I thought it about time l put up some stories of my life as a kid growing up in Rhodesia. Snakes tended to appear unexpectedly in life in Africa and then slide out again.
One day helping my Mum and the gardener move paving slabs l noticed a tiger snake curled up on a slab. I casually said, “Look mum a tiger snake”
“Don’t be silly” said my Mum not looking.
“Yiiiiyeeeeeeeeeee” the scream from the gardener was followed by a crash as he threw away the slab and went into a sprint that an Olympic runner would do justice to.
The noise made my Mum turn round, she headed off in the other direction.
I did what any sensible child would do under the circumstances. I grabbed the snake around the head. He had enough of humans and was about to slide off in the 3rd direction.
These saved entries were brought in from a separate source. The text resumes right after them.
[DFT-r2SCAN] PdTeSe (space group P3m1, trigonal): ρλ perpendicular to the c-axis = 15.14 10⁻¹⁶ Ω m², out-of-plane (c-axis) ρλ product = 17.84 10⁻¹⁶ Ω m²
[GFN1-xTB (tight binding)] rhombohedral Bi2Te3 (space group R-3m), at 6 GPa: average volume per atom = 28.0 Å3/atom; vs experiment: Bi2Te3 (R-3m) at ambient pressure: volume = 33.95 Å³/atom (diffraction)
[DFT-PBEsol] TaNaCs2Se4 (space group I-42m, tetragonal): bulk modulus K = 16 GPa
[HISS] L10 NiFe (space group P4/mmm), +2.4% shear strain between [001] and [100] (remark: doubtful: it relaxed to a cell whose proportions differ from the given one's by over 8%; without LO-TO splitting): ω_max(Γ) = 284 cm-1
[CAM-B3LYP] SnMnTl2S4 (space group I-42m, tetragonal) (remark: doubtful: the result may have an error that comes from the set-up or the analysis): maximum site-projected spin moment = 4.512 μB
[DFT-PBEsol] Al5P3Sb2 (space group R3m, rhombohedral): C33 = 138.5 GPa, C44 = 31.61 GPa, Voigt-Reuss-Hill Poisson ratio ν_VRH = 0.274, Vickers hardness predicted by an empirical model = 5.566 GPa, longitudinal sound velocity v_l (polycrystalline) = 5.991 km/s, transverse sound velocity v_t of the polycrystalline aggregate = 3.344 km/s
[DFT-PBEsol] Pb5S4Se (space group R3m, rhombohedral): m_e* = 0.60 m0
[DFT-PBEsol] CuAuZn4 (space group P4/mmm, tetragonal) (remark: without LO-TO splitting): ω_max(Γ) = 191 cm-1
[HSEsol] Au2RaI6 (space group I4/mmm, tetragonal) (remark: doubtful: the cell's symmetry or starting geometry may have kept it from a lower structure): DOS within ~0.2 eV of E_F = 0.329 states/eV per atom
[DFT-PBEsol] Al2Ni2Ge (space group P-3m1, trigonal): average volume per atom = 13.5 Å3/atom
[rVV10] CaClI (space group C2/m): lowest Γ-point phonon frequency excluding acoustic modes (imaginary reported as negative) = 40.81 cm-1
[PET-MAD-S 1.6 (machine-learned potential)] SnCd2GeAs4 (space group I-42m, tetragonal): average volume per atom = 26.8 Å3/atom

African Tiger snakes are lovely golden snake with black stripes on goign across the body, they are back fanged and not particular poisonous, this was an adult roughly 2 foot long.
I asked Mum, who was casting dark looks at me and telling me to put it down "NOW", to find a box and punch some holes in the lid.
As l refused to let go the snake she was in a dilemma so took the easy way out and got me a box. I took it round to Mark for his snake collection.
Mark l knew from my class at school used to have a huge snake collection and lived just down the road. I would visit him with Jane, one of my 2 best friends who lived opposite him. Marks parents thought he had a few non poisonous snakes.
The reality was that he had about 40 snakes, some safe, some semi poisonous and moving all the way up to highly venomous like puff adders, various cobras and similar.
He had been known to have one of his semi poisonous snakes give him a bite so he was feeling ill and could miss tests. I guess the moral of the story is that parents should really learn a bit more about kid’s hobbies. Nowadays problems from the internet are easy to deal with, at least that can be solved by pulling a plug.